I believe that public education has been one of the strengths of this society; I believe that the people of this province believe that public education has been one of the strengths of our society. I don't believe the people of this province would accept a threat to the future of public education accessible to all, regardless of ability to pay, and since I believe that threat is inherent in this government's directions, we need to bring that out and have a real debate and not have our public education system demolished bit by bit with good-news-sounding announcements by the minister and the government. I am truly afraid that the end result of this seemingly simple, purely political bill may indeed be a challenge to the fundamental principles of public education.

I suppose I should get to the nitty-gritty of the legislation itself, because I think that's one of the responsibilities of the critics in second reading of the bill. It's a little difficult, because there are not many specifics in this piece of legislation. I suppose if you've got a bill that talks about having fewer school boards and significantly changes the role of school boards, then you'd expect to have something in the bill about the role of school boards. You can look through the bill and you're not going to find very much about the role of school boards.

I asked in my briefing with the ministry what changes would be brought to the Education Act to redefine the role of school trustees in accordance with the larger, new, amalgamated boards and the redefined role the minister told us school trustees would have, and I was told that's going to come later in the spring. I find when I read the bill that indeed, as I was told by the ministry officials, any decisions about what these new, amalgamated boards are going to do will be made some time in the future upon the recommendations of something called the Education Improvement Commission.

That is really, if you want to resolve the bill down to one basic thing, all this bill does: set up an Education Improvement Commission that at some point in the future is going to tell the minister what the new boards should look like, how they should be elected and what the role of school trustees should be. It seems to me that turns any idea of commonsense planning completely on its end. I would have thought that a government wanting to bring about some fundamental changes in governance and funding would have an idea of where it wants to be, what it wants to do, would put a plan in place to do it and then would bring in the legislation to back up that plan.

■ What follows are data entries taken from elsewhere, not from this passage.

monoclinic Hf4 O11 Sm2 (C2/c, No. 15), T/K = 300 by ML-DFT-r2SCAN => median mean free path Λ of thermal energy carriers 44 nm
rhombohedral Cl2 Cu3 H6 Ni1 O6 (R$\bar{3}$m, No. 166), T/K = 300 by ML-DFT-r2SCAN => median mean free path Λ of thermal energy carriers 41 nm
rhombohedral Mn2 O24 P6 Sr1 Ti3 (R3, No. 146), T/K = 300 by ML-r2SCAN+U => median mean free path Λ of thermal energy carriers 15.2 nm
cubic Bi1 Sb1 Se1 (P2$_{1}$3, No. 198), T/K = 300 by ML-DFT-r2SCAN => median mean free path Λ of thermal energy carriers 24.6 nm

A fitted model's guesses for possibly hypothetical materials

With ML-DFT-HSE06, we obtain for Mg<sub>3</sub>PoH<sub>8</sub>W (R3m, rhombohedral) an ε<sub>∞</sub> of 5.07.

Learned estimates of DFT results for real and hypothetical materials (not simulated directly)

crystal	space group	method	N(E<sub>F</sub>) with SOC [per eV per atom]
Si8Cr	I4/mmm	ML-r²SCAN	0.256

Estimates, from a fitted model

For each compound: ML-estimated energy gap [electron volts]; ML-estimated incompressibility [GPa]; ML-estimated Debye temperature [K]; ML-estimated formation enthalpy [eV/atom]; ML-estimated melting point T_m [K]
CsPr0.9Bi0.1ZnTe3, 1.57, 19, 145, -1.2, 1300
Tl$_2$ZnGeTe$_4$, 0.74, 23, 138, -0.32, 920
Fe2Hf4O11, 2.46, 180, 443, -3.1, 2200
Al$_{0.19}$Ga$_{0.81}$As, 1.66, 75, 345, -0.46, 1400
NdYSe2O, 2.04, 80, 267, -2.8, 1800
Ho$_3$CdI$_{17}$, 2.34, 13, 106, -1.0, 740
ZnSiAg$_2$Se$_4$, 2.36, 55, 204, -0.48, 1100
BaAg2SiSe4, 1.79, 42, 178, -0.9, 1200
Ga$_2$Sn$_{0.98}$Si$_{0.02}$GeS$_6$, 2.16, 30, 242, -0.65, 1000
Ni(CP)$_2$, 0.97, 75, 422, 0.24, 940
CsNb3Se2O12, 3.48, 56, 321, -2.2, 1200
orthorhombic Cs$_{0.85}$DyTl$_{0.15}$ZnS$_3$ (Cmcm), 2.96, 34, 217, -1.7, 1500
Al$_4$GeSe$_7$, 2.90, 32, 248, -0.9, 1300
cubic MgSc$_2$S$_{3.9}$Se$_{0.1}$ (Fd-3m), 2.91, 79, 369, -2.0, 1800
Sn$_{0.28}$Te$_{0.4}$Pb$_{0.6}$Se$_{0.72}$, 0.25, 39, 163, -0.43, 1000
InN$_3$SrZn$_2$, 1.48, 110, 409, -0.38, 1500
ScP$_{0.95}$As$_{0.05}$O$_4$, 6.83, 170, 703, -3.2, 1800
ZrAsH$_9$C$_3$OF$_4$, 4.51, 12, 244, -1.1, 410
Cs$_3$Sb$_{1.73}$Bi$_{0.27}$Cl$_9$, 2.86, 14, 150, -1.6, 890
orthorhombic RbBiGeO$_4$ (P2$_1$2$_1$2$_1$), 3.50, 38, 260, -1.8, 1100
Ga$_{1.7}$Cu$_{0.1}$S$_{2.9}$, 2.66, 46, 302, -0.9, 1300
Rb0.3Cs0.7Li3Se2 (P-3m1), 3.38, 25, 251, -1.4, 1200
Cd2In2Se5, 1.75, 40, 175, -0.64, 1100
Rb$_3$InAs$_2$, 0.90, 18, 152, -0.54, 950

This government has done it in exactly the other way. They've brought in the legislation: "Here's our Fewer School Boards Act. We're going to have fewer school boards and we'll put in place a commission." That's all the legislation does. "We'll put in place a commission, and that commission will then come back and tell us what we wanted to do, what we think we can achieve with the amalgamated school boards" -- other than maybe finding $150 million. What will the school trustees do? How will they be elected? Aren't those questions you might have thought the government would have answers to before it brought in the legislation to amalgamate the school boards? They don't have answers to those questions.

I even asked, how would school trustees be elected, by ward or at large? The answer I got back was, "They'll be elected in the same way they are now." I find that a difficult answer to interpret, because some boards now are elected at large and some boards are elected by ward. I suppose I should just assume, simpleton that I am, that with these new mega-boards they're all going to have to be elected by ward because at large could never work. But I would have liked to have that answer from the people who were about to bring forward the legislation. It seems to me that it's just one of those basic things, but when I get into the bill I realize that the reason there are no answers is because it hasn't been thought out yet, and the Education Improvement Commission is going to be given incredible powers to decide what's going to happen.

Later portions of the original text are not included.